2017 Pan-Orthodox Clergy Retreat
The Annual Pan-Orthodox Clergy Retreat was organized this year by the St. Sebatian Orthodox Press, a Ministry of the Serbian Orthodox Diocese of Western America, with the blessings of the Hierarchs of the California Orthodox jurisdictions of California: Metropolitan Gerasimos (Greek), Metropolitan Joseph (Antiochian), Archbishop Kyrill (ROCOR), Bishop Maxim (Serbian), and Archbishop Benjamin (OCA) and was held on November 9 & 10, 2017 at the Mercy Center in Burlingame, California.
We were honored to have His Grace Bishop Irenei, Auxiliary Bishop of the Western American Diocese and Administrator of the Diocese of Great Britain and Ireland and Archimandrite Nathanael Symeonidis, Director of the Office of Inter-Orthodox, Ecumenical and Interfaith Relations presenting on the topic, Humanity and “Itentity”: Discovering the “Self” in a World and in the Church.
The Pan-Orthodox Clergy Retreat is an important gathering which brings the Orthodox clergy on the West Coast together in brotherly love and energizes them in their ministry of service to God and His faithful people entrusted to their pastoral care.
Our presenters took a theological and a very practical approach to the topic and looked at how certain challenges and opportunities in the world often shape our identity.
Discovering the “Self”
What does it mean to “identify” who I am?—and where does this come from? In the Orthodox Tradition, the person is an identity that emerges through relationship (schesis, in the terminology of the Greek Fathers). The human being is constituted by a call from God, and its identity is constantly formed through the response to this call. Life in Christ means placing all our relations, in and through which we obtain our personal identity, in the person of Christ. The “new birth,” which is the essence of Baptism, is the acquisition of an identity not dependent on the qualities of nature but freely raising nature to a personal existence which emerges from the Father-Son relationship.
Now, questions of “identity” plague our society, including that of cultural, sexual, religious identity, etc.

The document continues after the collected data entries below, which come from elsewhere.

formula  symmetry  case  theory  specific surface energy [J/m^2]
Zn2Ge7S16  I-42m  (110) surface  ML-r2SCAN  0.4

Learned estimates of DFT results for possibly hypothetical materials (not simulated directly):

- orthorhombic Nd2Mo3O12 in Pbcn, no. 60: ML-r2SCAN 33 component of the elastic stiffness tensor in Voigt notation 53 GPa
- monoclinic Sr2InAg in P2_1/m, no. 11: ML-r2SCAN 33 component of the elastic stiffness tensor in Voigt notation 40 GPa
- orthorhombic La2CuAu in Pmn2_1, no. 31: ML-r2SCAN 33 component of the elastic stiffness tensor in Voigt notation 81 GPa
- monoclinic Ba2Pd2Ge2C in C2/m, no. 12: ML-r2SCAN 33 component of the elastic stiffness tensor in Voigt notation 69 GPa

compound & functional & remark & work of separation with slabs frozen at the interface geometry [J m⁻²] \\
\hline
SbSr on amorphous ZrO2 & ML-r2SCAN & a learned potential made the glass & 1.87 \\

{"compound": "Au3Ga2Zn4Sc24", "space_group": "No. 12", "method": "ML-GGA-PBEsol", "bulk resistivity at room temperature [uOhm cm]": 192}
{"compound": "Au3Ru3Ag2Ta4", "space_group": "No. 36", "method": "ML-GGA-PBEsol", "bulk resistivity at room temperature [uOhm cm]": 44}
{"compound": "OsMgIr2O6", "space_group": "No. 81", "method": "ML-GGA-PBEsol", "bulk resistivity at room temperature [uOhm cm]": 38}
{"compound": "TaGaRhAu8", "space_group": "Pmmm", "method": "ML-r²SCAN", "bulk resistivity at room temperature [uOhm cm]": 31}
{"compound": "La2HoSiC2", "space_group": "Pnnm", "method": "ML-r²SCAN", "bulk resistivity at room temperature [uOhm cm]": 101}
{"compound": "Mo2MnIn", "space_group": "No. 225", "method": "ML-r²SCAN", "bulk resistivity at room temperature [uOhm cm]": 45}
{"compound": "SnZn2Sc6ZrB5", "space_group": "No. 143", "method": "ML-r²SCAN", "bulk resistivity at room temperature [uOhm cm]": 51}
{"compound": "Ti7ZrN8", "space_group": "No. 225", "method": "ML-r²SCAN", "bulk resistivity at room temperature [uOhm cm]": 21}
{"compound": "Co6FeGe", "space_group": "No. 187", "method": "ML-r²SCAN", "bulk resistivity at room temperature [uOhm cm]": 24}
{"compound": "Sr4Ga3Ge", "space_group": "Pmm2", "method": "ML-r²SCAN", "bulk resistivity at room temperature [uOhm cm]": 84}
{"compound": "Al8N7", "space_group": "No. 225", "method": "ML-r²SCAN", "bulk resistivity at room temperature [uOhm cm]": 26}
{"compound": "YHf4N5", "space_group": "I4/m", "method": "ML-r²SCAN", "bulk resistivity at room temperature [uOhm cm]": 16}
{"compound": "Co2BaSi", "space_group": "No. 59", "method": "ML-r²SCAN", "bulk resistivity at room temperature [uOhm cm]": 32}
{"compound": "Au2Cr2C", "space_group": "No. 216", "method": "ML-r²SCAN", "bulk resistivity at room temperature [uOhm cm]": 41}
{"compound": "Ni2Re3CoTh2", "space_group": "No. 14", "method": "ML-r²SCAN", "bulk resistivity at room temperature [uOhm cm]": 88}
{"compound": "Ti3GaN4", "space_group": "No. 221", "method": "ML-r²SCAN", "bulk resistivity at room temperature [uOhm cm]": 32}
{"compound": "TbGa2", "space_group": "P6/mmm", "method": "ML-GGA-PBEsol", "bulk resistivity at room temperature [uOhm cm]": 27}
{"compound": "AuZr", "space_group": "No. 63", "method": "ML-GGA-PBEsol", "bulk resistivity at room temperature [uOhm cm]": 42}
{"compound": "GaAl3Co4", "space_group": "No. 149", "method": "ML-GGA-PBEsol", "bulk resistivity at room temperature [uOhm cm]": 7}
{"compound": "LaIr", "space_group": "Cmcm", "method": "ML-r²SCAN", "bulk resistivity at room temperature [uOhm cm]": 33}
{"compound": "Ga2Ta4C", "space_group": "No. 164", "method": "ML-r²SCAN", "bulk resistivity at room temperature [uOhm cm]": 31}
{"compound": "NiTa2", "space_group": "No. 140", "method": "ML-r²SCAN", "bulk resistivity at room temperature [uOhm cm]": 43}
{"compound": "Sr5Sc5Al3Ga2", "space_group": "Amm2", "method": "ML-r²SCAN", "bulk resistivity at room temperature [uOhm cm]": 149}
{"compound": "Y2LaCaS4", "space_group": "No. 10", "method": "ML-r²SCAN", "bulk resistivity at room temperature [uOhm cm]": 25}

formula  method  remark  work of interfacial separation [J m-2]
AlN(11-20) (P63mc) on an Y3TaO7(100) (C2221) substrate, fit 3  ML-r2SCAN+rVV10  this method failed a lab check  1.5
Cu(111) (Fm-3m) on a TbVO4(100) (I41/amd) substrate  ML-r2SCAN+rVV10  this method failed a lab check  0.8
La3TaO7(001) (Cmcm) on a Se(10-10) (P3121) substrate  ML-r2SCAN+rVV10  this method failed a lab check  0.5
Lu2Si2O7(110) (C2/m) on a Ca2Ta2O7(110) (Fd-3m) substrate  ML-r2SCAN+rVV10  this method failed a lab check  1.2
# A fitted model's guesses for real and hypothetical materials

Q: What does ML-r²SCAN+rVV10 give for Na9As5Se3S9 (P2/m)?
A: The κ_L (avg., isotopically pure, 300 K, r2SCAN-BTE) is 0.98 W/(m·K).

Task: estimate the ML-r²SCAN+U result for Ca2Co3O8 (P-1).
Answer: effective mass (holes) 4.1 m0

Task: estimate the ML-r²SCAN+rVV10 result for amorphous Zr67Au30Ge3 oxide (remark: a learned potential made the glass).
Answer: modulus of elasticity 108 GPa

Q: What does ML-r2SCAN meta-GGA give for RbScO2 (rubidium scandium oxide) (R-3m)?
A: The static dielectric constant is 17.0.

Approximate values from a learned model for known or invented materials (not simulated directly)

Task: estimate the ML-DFT (r2SCAN) result for a pair of Ta_Pd and Pd_Ta antisite defects in Ta3PdB3 (space group Cmcm, orthorhombic) (charge: 0).
Answer: energy cost of swapping two nearby atoms 1.86 eV

Task: estimate the ML-r2SCAN+rVV10 result for a pair of Ho_S and S_Ho antisite defects in ordered Ho3InTe1.5S4.5 (space group Ama2, orthorhombic) (charge: 0).
Answer: energy cost of swapping two nearby atoms 6.60 eV

Q: What does ML-DFT (r2SCAN) give for a pair of Ge_Ir and Ir_Ge antisite defects in YIr2Ge2 (space group I4/mmm, tetragonal) (charge: 0)?
A: The energy cost of swapping two nearby atoms is 2.83 eV.

Task: estimate the ML-DFT (r2SCAN) result for Zr and Pd on each other's sites in Zr3Pd2 (space group P4/mbm) (charge: 0).
Answer: energy cost of swapping two nearby atoms 1.50 eV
# Surrogate-model predictions for real and hypothetical materials (not first-principles results)

When IrGe2 [Pnnm] is calculated with ML-r2SCAN+rVV10, the ε2^inter(1.25 eV) is 12.2.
Values estimated by a neural network for real and hypothetical materials (not simulated directly).

When RbTlTe in P4/nmm is calculated with ML-HSE06+D3, the predicted band gap is 1.57 eV.

We ran ML-hybrid DFT (HSE06) on LiPTeS$_{2}$ in C2/m, #12 and found that its predicted band gap is 1.73 eV.

When NaCdInH$_{6}$ in P4$_{2}$nm, #102 is calculated with ML-hybrid DFT (HSE06), the predicted band gap is 3.03 eV.

We ran ML-hybrid DFT (HSE06) on C4H6CdO6 in P-1 and found that its predicted band gap is 5.10 eV.

We ran ML-hybrid DFT (HSE06) on Cu$_{5}$Ag$_{4}$Au$_{3}$F$_{5}$ in Pmmn, #59 and found that its predicted band gap is 0.00 eV.

When ZrSnTeS3 in P-3m1 is calculated with ML-DD-r²SCANH with spin-orbit coupling, the predicted band gap is 0.55 eV.

When NaMgCo$_{2}$F$_{8}$ in Cmmm, #65 is calculated with ML-GW (G₀W₀@r²SCAN), the predicted band gap is 1.21 eV.

When Li3SeF in Pm-3m is calculated with ML-hybrid DFT (HSE06), the predicted band gap is 4.64 eV.

We ran ML-hybrid DFT (HSE06) on Na$_{2}$SrS$_{2}$ in P$\bar{3}$m1, #164 and found that its predicted band gap is 3.96 eV.

When RbIn(CO$_{3}$)$_{2}$ in R$\bar{3}$, #148 is calculated with ML-hybrid DFT (HSE06), the predicted band gap is 5.35 eV.

When Rb$_{2}$GdP$_{2}$S$_{7}$ in C2, #5 is calculated with ML-hybrid DFT (HSE06), the predicted band gap is 3.33 eV.

We ran ML-hybrid DFT (HSE06) on Ge$_{3}$Rh$_{3}$As in R$\bar{3}$m, #166 and found that its predicted band gap is 0.00 eV.

We ran ML-hybrid DFT (HSE06) on La$_{2}$Ni$_{4}$ZnSb$_{3}$ in P$\bar{4}$m2, #115 and found that its predicted band gap is 0.00 eV.

We ran ML-DD-r²SCANH with spin-orbit coupling on Ba$_{3}$In$_{2}$Sn$_{2}$S$_{8}$ in P2$_{1}$, #4 and found that its predicted band gap is 2.94 eV.

When MgMn$_{5}$AgAuS$_{10}$ in R$\bar{3}$m, #166 is calculated with ML-hybrid DFT (HSE06), the predicted band gap is 0.00 eV.

We ran ML-hybrid DFT (HSE06) on Fe8TeIr3O16 in Fddd and found that its predicted band gap is 1.18 eV.

When ScIn$_{3}$S$_{6}$ in R3, #146 is calculated with ML-hybrid DFT (HSE06), the predicted band gap is 2.34 eV.

We ran ML-hybrid DFT (HSE06) on Gd$_{3}$Ta$_{12}$SbO$_{36}$ in Cm, #8 and found that its predicted band gap is 4.21 eV.

We ran ML-hybrid DFT (HSE06) on Ba$_{2}$SnS$_{3}$F$_{2}$ in R3m, #160 and found that its predicted band gap is 2.94 eV.

We ran ML-hybrid DFT (HSE06) on Na$_{2}$Y$_{2}$Zn$_{5}$Ge$_{2}$Mo$_{9}$O$_{28}$ in P2/c, #13 and found that its predicted band gap is 1.96 eV.

When Te$_{24}$O$_{49}$ in P1, #1 is calculated with an ML model of an optimally tuned hybrid, the predicted band gap is 4.44 eV.

When SrNb$_{2}$SeO$_{9}$ in Immm, #71 is calculated with ML-evGW0, the predicted band gap is 4.15 eV.

We ran ML-hybrid DFT (HSE06) on CeRh2Ir5 in R3 and found that its predicted band gap is 0.00 eV.

When ordered Mg$_{0.75}$Zn$_{0.25}$Te in I$\bar{4}$2m, #121 is calculated with ML-GW (G₀W₀@r²SCAN), the predicted band gap is 3.62 eV.

When RhO(SO4) in C2/c is calculated with ML-hybrid DFT (HSE06), the predicted band gap is 0.42 eV.

We ran ML-hybrid DFT (HSE06) on Zr$_{2}$CuSi$_{2}$ in C2/m, #12 and found that its predicted band gap is 0.00 eV.

When Li2ZnSnSSe3 in P1 is calculated with ML-hybrid DFT (HSE06), the predicted band gap is 2.70 eV.

We ran ML-hybrid DFT (HSE06) on Rb$_{6}$Mg$_{2}$Te$_{3}$Br$_{4}$Cl$_{12}$ in C2, #5 and found that its predicted band gap is 2.18 eV.

We ran ML-hybrid DFT (HSE06) on InAl$_{2}$As$_{3}$ in Cmc2$_{1}$, #36 and found that its predicted band gap is 2.06 eV.

We ran ML-hybrid DFT (HSE06) on Cs$_{2}$La$_{2}$Zn$_{2}$GaS$_{8}$ in P1, #1 and found that its predicted band gap is 1.23 eV.

When Li$_{5}$SbTe in I4$_{1}$md, #109 is calculated with ML-hybrid DFT (HSE06), the predicted band gap is 1.89 eV.

When Sr$_{2}$SAs$_{2}$O$_{8}$ in R3m, #160 is calculated with ML-hybrid DFT (HSE06), the predicted band gap is 5.71 eV.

{"compound": "Sr2Pt2Ni", "space_group": "C2/c", "method": "ML-DFT-r2SCAN", "width of hyperbolic range [eV]": 0.000}
{"compound": "BaAu2P4(001) on top of CaMg2N2(0001)", "method": "ML-r²SCAN+rVV10 with HSE06 band edges", "conduction offset (film less substrate) [eV]": -2.04}
{"compound": "WBi6Zn5", "space_group": "Cmmm, no. 65", "method": "ML-DFT-r2SCAN", "states at Fermi level [per eV per atom]": 0.395}
{"compound": "Ba3Li2Te4", "space_group": "C2/m", "system": "at 300 K", "method": "ML-r²SCAN+rVV10", "lattice thermal conductivity [W/(m K)]": 2.05}
{"compound": "Si7Fe", "space_group": "P-43m, no. 215", "method": "ML-DFT-HSE06", "electronic polarisability [Å³ per formula unit]": 25.7}
{"compound": "film of NbP(001) on GaSe(0001) (P6_3/mmc)", "method": "ML-r²SCAN+rVV10 with HSE06 band edges", "remark": "this method failed a lab check", "hole barrier [eV]": 0.81}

Worldly notions of “identity politics” often conflict and present challenges for the Church. These “contextual” questions of identity must be seen as part of a larger vision of identity itself.
What do we as pastors do when confronted by people who have different identities than that molded by the Church or try to change their identity or who don’t realize their identity has been changed?